#### [Activity]
From the entries below, gather each line containing the word "velocity".

#### [Excerpted records]
Simulation summary

* L12 TaCo3 (Pm-3m), (111) surface, 6.2 Å film: DFT-LDA (remark: doubtful: it includes the strain energy of another functional's geometry) surface formation energy 3.25 J m-2
* Al2GaLi3O6 (C2/m): r²SCAN+D3(BJ)-ATM bulk modulus B 155 GPa
* CoFeNi2(110) (Pmm2), 6.1-Å-thick slab: r2SCAN meta-GGA DOS near E_F (about ±0.2 eV) 0.897 states/eV per atom, spin polarization near E_F -66.64 %, max. atomic spin moment m_s 3.117 μ_B
* chromium monosilicide (P63/mmc): DFT (PBE) magnetic moment 0.94 Bohr magnetons per atom
* stannous fluoride(001) (P41212), 15.0-Å-thick slab: RPBE (remark: doubtful: it includes the strain energy of another functional's geometry) surface formation energy 0.22 J m-2
* GeO8SiSn2 (Cmm2), neutral O vacancy (site 2 of 4), 24-atom host supercell: DFT (PBEsol) mean outward relaxation of the nearest neighbours around the defect -0.016 Å, maximum atomic displacement in the host lattice 0.564 Å
* Mo2Ta3W (Amm2), neutral Ta vacancy (next to 4 Mo, 8 Ta and 2 W), 24-atom host supercell: r2SCAN meta-GGA (remark: doubtful: the result may have an error that comes from the set-up or the analysis) mean outward relaxation of the nearest neighbours around the defect -0.030 Å
* CuAu-type In0.5Ga0.5P: GFN1-xTB (tight binding) cell volume per atom 24.1 Å³ per atom
* zirconium disulfide, neutral S vacancy in a sheet, 36-atom host supercell: DFT (PBE) total magnetic moment per cell 0.000 μ_B, max. atomic spin moment m_s 0.000 μ_B
* In2BrI (Amm2), (010) surface, 11.6 Å film: HSE06 hybrid DFT ionisation energy 5.15 eV
* CuSe2Zn (R3m), In dopant on a Cu site, 1/7 substitution: SCAN (remark: doubtful: it includes the strain energy of another functional's geometry) substitutional energy -1.73 eV
* NaBiAsBr (R3m), sheet, 3 layers: PBE+D3(BJ) calculated E_gap 0.00 eV
* BiGaO3 (R32): MACE-MPA-0+D3(BJ) (machine-learned potential) cell volume per atom 13.1 Å³ per atom
* BiS2SbSe, freestanding sheet: HSE06 hybrid DFT calculated E_gap 1.40 eV
* ordered GaP0.5As0.5 (Cm), neutral P vacancy (site 1 of 2), 32-atom host supercell: r2SCAN meta-GGA calculated largest energy gap near the Fermi level 0.660 eV, calculated energy of the lowest unoccupied state relative to the highest occupied state 0.000 eV; vs measured: undoped GaP0.5As0.5 (alloy, F-43m): band gap 2.0 eV (300 K)
* CoCrFeZn (F-43m): DFT (PBEsol) Fermi velocity averaged over the Fermi surface 1.202 10⁵ m/s, spin polarization near E_F 41.30 %, max. atomic spin moment m_s 2.609 μ_B
* Fe2GeZn (P4/mmm): DFT (PBE) cell volume per atom 12.2 Å³ per atom
* antimony triselenide (Pnma), neutral Se vacancy (2-fold site), 40-atom supercell, Sb-rich conditions: MACE-MPA-0+D3(BJ) (machine-learned potential) E_f 0.76 eV
* RuSiW (P31m): DFT (PBEsol) (remark: doubtful: the average over energy may be far from the value at the Fermi level itself, and can even change the other way) DOS near E_F (about ±0.4 eV) 0.836 states/eV per atom
* 2H beta-gallium selenide, C dopant on a Ga site, 1/16 substitution: DFT-LDA (remark: doubtful: the moment doesn't fit the electron count, so bands are partly filled on this k-mesh) total magnetic moment per cell 0.556 μ_B, max. atomic spin moment m_s 0.095 μ_B
* BGaNSb (P3m1): PBE+D2 DOS near E_F (about ±0.2 eV) 0.128 states/eV per atom
* BiS3Sb (Cm), freestanding sheet, 3L: PBE+D3 (remark: doubtful) ionisation energy 6.09 eV
* Be2GaTi3(10-10) (P-3m1), 7.3-Å-thick slab: PET-MAD-S 1.6 (machine-learned potential) surface formation energy 2.16 J m-2
* YSc2N3 (P4/mmm): DFT-LDA a-axis length 3.246 Å, unit-cell edge length c 13.70 Å
* Ta2NbC3 (P-3m1), (10-10) surface, 10.9 Å film: r2SCAN meta-GGA DOS near E_F (about ±0.2 eV) 0.352 states/eV per atom
* FeMnTe2(10-10) (P-3m1), 14.1-Å-thick slab: DFT (PBEsol) calculated E_gap 0.00 eV
* Al2InGaO6 (P-3m1), (10-10) surface, 10.9 Å film: HSE06@PBE ionisation energy 7.10 eV
* ordered Cd0.5Zn0.5S (P3m1): HSEsol calculated largest energy gap near the Fermi level 2.426 eV, calculated energy of the lowest unoccupied state relative to the highest occupied state 2.426 eV
* K2WCl6 (Fm-3m), Tl substituting for K, 1 in 8: r2SCAN meta-GGA (remark: doubtful) DOS near E_F (about ±0.4 eV) 0.779 states/eV per atom
* hexagonal nickel selenide: DFT-LDA DOS near E_F (about ±0.2 eV) 0.651 states/eV per atom, Fermi velocity averaged over the Fermi surface 4.267 10⁵ m/s
* MoSSe (P-6m2): HSE03 calculated largest energy gap near the Fermi level 0.804 eV, calculated energy of the lowest unoccupied state relative to the highest occupied state 0.804 eV; vs measured: MoSSe (Janus 1H monolayer, P3m1): optical gap 1.75 eV (monolayer, 77 K, photoluminescence)
* TiPt3Si4 (Pm), Ge substituting for Si (site 2 of 4), 1 in 16: r2SCAN meta-GGA substitutional energy 0.29 eV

#### [Reply to the task]
* CoCrFeZn (F-43m): DFT (PBEsol) Fermi velocity averaged over the Fermi surface 1.202 10⁵ m/s, spin polarization near E_F 41.30 %, max. atomic spin moment m_s 2.609 μ_B
* hexagonal nickel selenide: DFT-LDA DOS near E_F (about ±0.2 eV) 0.651 states/eV per atom, Fermi velocity averaged over the Fermi surface 4.267 10⁵ m/s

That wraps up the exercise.